- Five Days in August: How World War II Became a Nuclear War
On the sixth of August 1945 the city of Hiroshima was destroyed by an atomic bomb. Two days later the Red Army attacked and overwhelmed the Japanese Kwantung Army in Manchuria; and on the ninth of August a second bomb struck Nagasaki. Three weeks previously, U.S. intelligence had learned from intercepted signals that the Japanese government had informed the Russians that the emperor “desires from his heart that [the war] may be quickly terminated.” Around the same time (mid-July), when President Harry Truman received Joseph Stalin’s assurance at the Potsdam Conference that the Red Army attack was forthcoming, he noted: “Fini Japs when that comes about.” And the following day he wrote to his wife: “I’ve gotten what I came for—Stalin goes to war August 15 . . . I’ll say that we’ll end the war a year sooner now.” The war was rapidly winding down and its end was near.
In those early days of August, the atomic bomb figured prominently in American war planning. It was rightfully regarded as a special weapon. Two billion dollars had been spent on the Manhattan Project, and Hiroshima and Nagasaki had been preserved as pristine targets to display the atomic bomb’s full effect. Two days after the successful test of the bomb, Truman noted in his diary: “Believe Japs will fold up before Russia comes in . . . I am sure they will when Manhattan [the bomb] appears over their homeland.”

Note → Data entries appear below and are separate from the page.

First-principles data

HSE06 hybrid DFT predicts that a substitutional Ga impurity at the In site (Ga_In) in rhombohedral In3Pd3Mg (space group No. 166) (1 in every 12 substituted) (remark: doubtful: it includes the strain energy of another functional's geometry) has a ΔE_sub of 0.07 eV.
HSE06 hybrid DFT gives a tetragonal Al5Pt4Rh(101) slab (space group No. 83) (5.6 Å slab) (remark: doubtful: it includes the strain energy of another functional's geometry) a surface energy σ of 1.60 J/m^2.
GGA-PBEsol predicts that a substitutional Nb impurity at the Ta site (Nb_Ta) in a sheet of TaHf2SSe5 (1 in every 5 substituted) (remark: doubtful: the cells may differ in a second way, such as a distortion that only some of them made, so their differences needn't come from the stated change) has a density of electronic states g(E) within roughly 0.4 eV on either side of the Fermi level of 0.294 states/eV per atom.
SOGGA predicts that hexagonal Zn3Cu13 (space group No. 187) has a density of electronic states g(E) within roughly 0.4 eV on either side of the Fermi level of 0.288 states/eV per atom.
r2SCAN meta-GGA gives a substitutional Fe impurity at the Co site (Fe_Co) in monoclinic CoLi2GeS4 (space group No. 7) (1 in every 4 substituted) a total magnetic moment per cell of 13 μB and a highest spin magnetic moment among all atomic sites of 3.391 μB.
r2SCAN meta-GGA gives tetragonal Co2HfB2 (space group No. 139) a density of electronic states g(E) within roughly 0.4 eV on either side of the Fermi level of 0.391 states/eV per atom.
r2SCAN meta-GGA predicts that a L12 Co3V(111) slab (6.0 Å slab) (remark: doubtful) has a work function φ of 4.98 eV.
GGA-PBEsol predicts that rhombohedral Zn4CdS2Se3 (space group No. 160) (remark: without LO-TO splitting) has an ω_max(Γ) of 330 cm-1.
r2SCAN meta-GGA gives Bi substituting for Te (site 1 of 2) in Ge6S3SeTe2 (space group P1) (1 in 4) (remark: doubtful: it includes the strain energy of another functional's geometry) a ΔE_sub of 0.87 eV.
GGA-PBEsol predicts that a tetragonal RuCrNb2N2(110) slab (space group No. 99) (8.5 Å slab) has a work function φ of 3.83 eV.
rVV10 gives a substitutional Bi impurity at the Se site (Bi_Se) (site 1 of 3) in monoclinic Ti2Hf2S5Se3 (space group No. 6) (1 in every 6 substituted) a density of electronic states g(E) within roughly 0.4 eV on either side of the Fermi level of 0.372 states/eV per atom.
PET-OMat-S (machine-learned potential) predicts that tetragonal Au4VSc (space group No. 123) has a volume per atom of 17.7 Å³ per atom.
r2SCAN meta-GGA predicts that the (001) surface of Ti4VN4 (space group I4/m) (8.4 Å film) has a surface energy σ of 1.66 J/m^2.
BEEF-vdW predicts that a rhombohedral BiInCs2I6(10-10) slab (space group No. 148) (7.7 Å slab) has an ionization potential (IP) of 5.72 eV.
HSE12 predicts that a (100)-oriented film of NiSr2O3Cl (~8 Å thick) has a highest spin magnetic moment among all atomic sites of 1.173 μB.
HISS predicts that a 2D slab of Ga3InSe3S has a calculated largest eigenvalue gap in the neighborhood of the Fermi level of 3.009 eV and a calculated energy of the lowest unoccupied state relative to the highest occupied state of 3.009 eV.
GGA-PBEsol predicts that an orthorhombic TiZrHf2N2(010) slab (space group No. 38) (7.5 Å slab) has a density of electronic states g(E) within roughly 0.2 eV on either side of the Fermi level of 0.868 states/eV per atom.
r2SCAN meta-GGA predicts that a neutral Te vacancy in Y4C2Te (space group P21/m) (28-atom cell) has a density of electronic states g(E) within roughly 0.4 eV on either side of the Fermi level of 0.535 states/eV per atom.
rev-vdW-DF2 predicts that a substitutional Hf impurity at the Zr site (Hf_Zr) in trigonal PdZrTe4 (space group No. 164) (1 in every 4 substituted) has a density of electronic states g(E) within roughly 0.4 eV on either side of the Fermi level of 0.458 states/eV per atom.
HSE06 hybrid DFT gives the (0001) surface of CaIrO3 (space group R-3) (4.8 Å film) (remark: doubtful: it includes the strain energy of another functional's geometry) a surface energy σ of 0.80 J/m^2.
r2SCAN meta-GGA predicts that the (110) surface of Y2V2O7 (space group C2/m) (10.7 Å film) has a magnetization M of 0.18 Bohr magnetons per atom.
GGA-PBEsol gives an orthorhombic Ni5Mg(100) slab (space group No. 65) (10.7 Å slab) a surface energy σ of 2.20 J/m^2.
HSE06+BSE predicts that a trigonal MgSr2S3(10-10) slab (space group No. 164) (3.5 Å slab) has an E_b (lowest direct exciton) of 1.373 eV and a spectral position of the lowest-energy bright exciton of 0.803 eV.
GGA-PBEsol predicts that a perovskite sodium iron trifluoride(001) slab (8.1 Å slab) has a calculated E_g of 0.00 eV.
HSE06 hybrid DFT gives a monoclinic CoY3Te(010) slab (space group No. 11) (9.7 Å slab) a density of electronic states g(E) within roughly 0.2 eV on either side of the Fermi level of 0.565 states/eV per atom.
HSE06 hybrid DFT predicts that the (11-20) surface of SrIr2CuGa4 (space group R-3m) (10.6 Å film) has a density of electronic states g(E) within roughly 0.2 eV on either side of the Fermi level of 0.333 states/eV per atom.
r²SCAN+D3(BJ) predicts that the (110) surface of Bi2Ge2O7 (space group C2/m) (11.3 Å film) has an ionization potential (IP) of 6.37 eV.
EAM (force field) gives the (11-20) surface of CoPdNi4 (space group P3m1) (3.8 Å film) a surface energy σ of 1.97 J/m^2.
HSE06 hybrid DFT predicts that the (110) surface of CaPtPdIn (space group F-43m) (9.4 Å film) has a density of electronic states g(E) within roughly 0.2 eV on either side of the Fermi level of 0.273 states/eV per atom.
BLYP gives a neutral vacancy on the Se sublattice (V_Se) in rhombohedral BiKSSe (space group No. 160) (28-atom host supercell) a calculated largest eigenvalue gap in the neighborhood of the Fermi level of 1.183 eV and a calculated energy of the lowest unoccupied state relative to the highest occupied state of 1.183 eV.
SevenNet-0 (machine-learned potential) gives orthorhombic RhCo3Y2B4C2 (space group No. 21) a volume per atom of 11.2 Å³ per atom.
SevenNet-l3i5 (machine-learned potential) gives rhombohedral Al2Ga4N3As3 (space group No. 146) a bulk modulus B of 55 GPa.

In Five Days in August, Michael Gordin attempts to construct a revisionist account of the ending of the war that is in contrast with this “standard picture”—the “typical history” as “usually presented.” Against the evidence that Truman expected a quick end of the war, Gordin makes an unsubstantiated claim that “the sudden surrender of the Japanese caught Washington rather off-guard.” Without any citation, and in the face of Truman’s statement, Gordin asserts that “[a]lmost nobody before 14 August thought that two bombs would be sufficient” (p. 7). And against clear evidence that the bomb was regarded in the highest circles of the American government as a very special weapon, Gordin asserts, again without citation and without clarification of a confusing statement, that “many military planners and influential politicians considered the atomic bomb to be, at least in some degree, an ‘ordinary’ weapon—certainly special, even unique, in some sense, but decidedly not in the senses we appreciate today” (p. 6).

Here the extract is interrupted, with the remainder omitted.